At each round, draw a number 1-100 out of a hat (and replace the number after you draw). You can play as many rounds as you want, and the last number you draw is the number of dollars you win. But, there's a catch. The price to play each additional round increases linearly by 1 dollar each round. (Playing the first round costs $0, second round costs 1, third costs 2, etc.) What is a fair value to charge for entering this game?
This problem seems really challenging. I know that if the price of the game were to remain constant (say, $1), then we can solve this using the approach outlined here: fair value of a hat-drawing game
However, the increasing price seems to make it much more challenging. Additionally, how would this change if instead of increasing linearly, it was a geometric progression (price goes from 1, to 3, to 9, to 27, etc.)? This question was inspired by @Heropup's response to a previous post!
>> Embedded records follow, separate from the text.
Computed values

## β-PbO, -0.5% (100) biaxial strain
r2SCAN+rVV10 results
remark: without LO-TO splitting
top zone-centre optical mode: 442 1/cm

## monoclinic Ca2Zn3CdSe2Te4 (C2)
r2SCAN results
softest optical mode frequency at q = 0 (negative if unstable): 33.95 1/cm
average high-frequency dielectric constant: 6.097
static refractive index n(0) averaged over directions: 2.469

## SiSbSe3 (R-3)
r2SCAN+D3(BJ) results
remark: doubtful
static dielectric constant ε0: 30.1

## orthorhombic LaGeNO2 (Imma)
PBEsol results
conduction-band effective mass: 0.76 m_e

## Cs2Ac2SeS3 (Pm)
r2SCAN results
a: 7.821 Å
unit-cell parameter b: 4.516 Å
lattice parameter c: 8.607 Å
crystallographic density Dx: 5.130 g/cm3
average nearest-neighbor distance: 3.176 Å
conventional unit cell angle β: 107.7 degrees

## hexagonal Nb6As5P (P-62m)
SCAN results
V/N: 17.3 Å3/atom

## monoclinic Zr4AgIn (P2/m)
HSE06 results
calculated energy band gap: 0.00 eV

## trigonal TiPtS2Se2 (P3m1)
HSE06+D3(BJ) results
calculated smallest direct gap: 0.482 eV

## cubic LaPd4Zn (F-43m)
HSE06 results
calculated energy band gap: 0.00 eV

## trigonal MgP2O6 (P-31m), lattice parameters set to MgAs2O6 values
HSE06 results
softest optical mode frequency at q = 0 (negative if unstable): 174.7 1/cm

## Ir2Ni (P-3m1)
PBEsol results
V/N: 13.0 Å3/atom

## KNaSn2Cl6 (R3)
SG4 results
hole effective mass (harmonic mean over directions): 1.200 m_e

## tetragonal Cu2YGaSe4 (I-42m)
N12 results
V/N: 23.7 Å3/atom

## tetragonal GeSiS4 (I-4)
PBEsol results
C33: 44.15 GPa
C44: 28.75 GPa
Poisson's ratio (Hill): 0.218
polycrystalline longitudinal elastic wave velocity vl: 4.057 km s⁻¹
S-wave velocity of the polycrystalline material: 2.436 km s⁻¹
Debye temperature ΘD from the average sound velocity: 284.1 K

## Ta3S2 (I4/mmm)
BEEF-vdW results
formation enthalpy: -0.63 eV per atom

## BaSr3Sn2Te6 (Cm)
r2SCAN results
K0: 34 GPa

## tetragonal TaAl (P4/nmm)
HSE06 results
average DOS within approximately ±0.2 eV of the Fermi level: 0.435 states/eV per atom
avg. Fermi velocity vF: 6.484 10⁵ m/s

## hexagonal CaGaAsO (P6_3mc), lattice parameters set to CaAlAsO values
r2SCAN+D3(BJ)-ATM results
remark: without LO-TO splitting
top zone-centre optical mode: 656 1/cm

## Na2LiSbSe4 (I-4), on the lattice of Na2LiPSe4
r2SCAN results
softest optical mode frequency at q = 0 (negative if unstable): 19.95 1/cm
average high-frequency dielectric constant: 5.475
static refractive index n(0) averaged over directions: 2.340

## CsAgC2 (P4/mmm)
HSE06 results
remark: doubtful; without LO-TO splitting
top zone-centre optical mode: 2044 1/cm
expt.: CsAgC2 (P42/mmc): highest zone-centre phonon = 1965 cm⁻¹ (powder, Raman)

## LiLu2O3H (Immm)
PBEsol results
hole effective mass (harmonic mean over directions): 0.742 m_e
Voigt–Reuss–Hill shear modulus: 113.0 GPa
Hill-averaged Young's modulus: 275.6 GPa
Poisson's ratio (Hill): 0.220
polycrystalline longitudinal elastic wave velocity vl: 5.601 km s⁻¹

## Pt3Ni2Au (P4/mmm)
EAM (force field) results
V/N: 13.8 Å3/atom

## cubic Fr2LuAgBr6 (Fm-3m), uniaxially strained by -1.5% along [110]
r2SCAN+D3(BJ)-ATM results
static dielectric constant ε0: 8.5

## tetragonal Ti3Fe2Zn (P4/mmm), at a pressure of 2.5 GPa
rMS-RPBEl results
V/N: 13.4 Å3/atom

## cubic NbAgCo4 (F-43m)
PET-OMat-S (machine-learned potential) results
K0: 170 GPa

## orthorhombic La2YHf (Pmmm)
PBEsol results
K0: 44 GPa

## tetragonal Mg3CuAg2 (P4/mmm)
PBEsol results
formation enthalpy: -0.18 eV per atom

## tetragonal Ni2ScGe2 (I4/mmm)
PBEsol results
formation enthalpy: -0.64 eV per atom

## CuWSe4 (P2/c)
PBEsol+DMFT results
maximum dynamically screened moment of a d shell in the paramagnetic state: 0.005 μB
maximum short-time (τ = 0) d-shell moment: 0.295 μB
ratio of the quasiparticle effective mass to the band mass: 1.000

## Cs3Cd2Cl7 (I4/mmm)
PBEsol results
V/N: 30.7 Å3/atom

## HfZn2Sb (I-4m2)
r2SCAN results
bulk resistivity at room temperature: 23.4 μΩ cm

## orthorhombic AgAl5 (Pmmm)
r2SCAN results
bulk resistivity at room temperature: 5.3 μΩ cm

Computed values

- peroxo defect of charge +2 arising from hole self-trapping in noncrystalline Ga-Zn oxide (Ga:Zn molar ratio 1:5), on atoms within a few Å of an O site at the VBM, initial O–Zn bond lengths 1.89, 1.90 and 1.92 Å: HSE06 (relaxed in HSE06) (remark: a learned potential made the glass; not checked against measurements, and a related check on crystals missed; one site in one model) defect correlation energy U_eff -0.10 eV
- O-site N in amorphous In-Ga mixed oxide ([In]:[Ga] = 2:1), on a host O site, original nearest neighbours Ga (1.92 Å), Ga (1.93 Å), In (2.12 Å) and In (2.17 Å): HISS (remark: a learned potential made the glass; not checked against measurements, and a related check on crystals missed; a single hole may be bound too weakly; one site in one model) defect correlation energy U_eff -0.75 eV
- oxygen interstitial (O_i) in low-density amorphous InGaZnO4, density 4.75 g/cc, where the defect of charge 0 is a peroxide species, first O coordinated to Ga at 1.89 Å and In at 2.15 Å, second to Zn at 2.05 Å and In at 2.22 Å: HSE06 (remark: a learned potential made the glass; not checked against measurements, and a related check on crystals missed; a single hole may be bound too weakly; one site in one model; includes a lasting rearrangement of the glass; a lower form of another sort isn't counted) defect correlation energy U_eff -1.04 eV
- self-trapped holes (a peroxide at charge +2) in amorphous In-Zn oxide (In:Zn = 5:1), on atoms within a few Å of an O site at the top of the valence band, originally bonded to Zn at 1.90 Å, In at 2.09 Å, In at 2.22 Å: r2SCAN (remark: a learned potential made the glass; not checked against measurements, and a related check on crystals missed; a single hole may be bound too weakly; one site in one model) defect correlation energy U_eff -0.41 eV
- O interstitial in amorphous In-Ga-Zn-O (In:Ga:Zn = 1:1:4), site relaxing to a peroxide at q = 0, d(O–Zn) = 2.00 Å and d(O–In) = 2.23 Å on the first O, d(O–Zn) = 1.97, 1.98 Å on the second: r2SCAN (remark: a learned potential made the glass; not checked against measurements, and a related check on crystals missed; a single hole may be bound too weakly; one site in one model; includes a lasting rearrangement of the glass; a lower form of another sort isn't counted) defect correlation energy U_eff -0.26 eV
- substitutional silicon (Si_Hf) near the interface in an amorphous HfO2-on-InGaZnO4 stack, both layers amorphous, z = 2.5 Å into a-HfO2 (z = 0 at interface 2), bonding neighbors: 6 O: HISS (remark: one site in one model; includes a wider rearrangement of the stack; the same calculation in HSE06 missed its lab check) spacing of the (q/q−1) and (q+1/q) charge transition levels, U_eff = ε(q/q−1) − ε(q+1/q), at q = +1 -1.30 eV
- O vacancy near the Al2O3/4H-SiC(0001) interface, interface 2 between 4H-SiC (C face, (000-1)) and amorphous Al2O3, 4.3 Å into the Al2O3, 3 Al nearest neighbours: r2SCAN (remark: one site in one model; not converged with the cell's size; a lower structure may be missing; the same calculation in HSE06 missed its lab check) spacing of the (q/q−1) and (q+1/q) charge transition levels, U_eff = ε(q/q−1) − ε(q+1/q), at q = +1 0.11 eV
- O interstitial in amorphous In-Ga-Zn-O (In:Ga:Zn = 2:1:1), where at net charge 0 the defect is a peroxide dumbbell, its two O ends bound to In at 2.25/2.27/2.28 Å and 2.15/2.59 Å respectively: HSE06 (remark: a learned potential made the glass; not checked against measurements, and a related check on crystals missed; a single hole may be bound too weakly; one site in one model; a lower form of another sort isn't counted) defect correlation energy U_eff -0.49 eV
- O at an interstitial site in amorphous Ga-Zn oxide (Ga:Zn = 2:1 at. ratio), site where it relaxes to a peroxide ion in the 0 charge state, with one O coordinated to Ga at 2.04 and 2.21 Å and the other to Zn at 1.94 Å and Ga at 2.03 Å: HSE06 (relaxed in HSE06) (remark: a learned potential made the glass; not checked against measurements, and a related check on crystals missed; one site in one model) defect correlation energy U_eff -0.49 eV
- near-interface arsenic vacancy at the Al2O3/In0.5Ga0.5As(001) interface with cation termination, In0.5Ga0.5As side of interface 2 between the lower cation-terminated In0.5Ga0.5As(001) surface and Al2O3, depth 7.9 Å, site bonded to 2 Ga and 2 In: r2SCAN (remark: one site in one model; the defect moves or rebonds away from this site; includes a wider rearrangement of the stack; not converged with the cell's size; the same calculation in HSE06 missed its lab check) spacing of the (q/q−1) and (q+1/q) charge transition levels, U_eff = ε(q/q−1) − ε(q+1/q), at q = -2 -0.09 eV
- H atom in an interstitial position near the boundary between nitrided SiO2 and 4H-SiC polar faces, depth 1.1 Å in a-SiO2 from interface 1, Si-face 4H-SiC(0001)/nitrided SiO2, binds to 1 C in charge state +2 and to 1 Si in charge state -1: HISS (remark: one site in one model; the same calculation in HSE06 missed its lab check) spacing of the (q/q−1) and (q+1/q) charge transition levels, U_eff = ε(q/q−1) − ε(q+1/q), at q = 0 0.55 eV
- interstitial O in amorphous In-Ga-Zn oxide (In:Ga:Zn = 1:1:2), at a site where it rests at charge 0 as a peroxide ion, with O bonded to Zn at 1.98 Å, In at 2.30 Å, In at 2.33 Å, and O bonded to Zn at 2.05 Å, Zn at 2.30 Å: HISS (remark: a learned potential made the glass; not checked against measurements, and a related check on crystals missed; a single hole may be bound too weakly; one site in one model) defect correlation energy U_eff -1.03 eV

The expected value of playing round $50$ is $1.5$ because it costs $49$ to play and the expected draw is $50.5$. You should therefore only play if you have a $1$ so far. The expected value of playing round $49$ is $\frac 1{100}\cdot 1.5+\frac {99}{100}\cdot 51-48=2.505$ so you should only play it if you have $2$ or below. The first term comes from getting a $1$ and playing round $50$, the second from getting $2-100$ and stopping, and the $-48$ is the cost of playing. You can keep stepping back, finding the threshold to play the next round. I made a spreadsheet and find the value to be about $77.984$. If your first draw is $75$ or above you should keep it.
The same approach works for any price increase algorithm. If it rises rapidly, you don't need to compute many rounds. You should never play when it costs $50.5$ or more, so in the tripling case you only compute up to the fourth round if you start at $1$.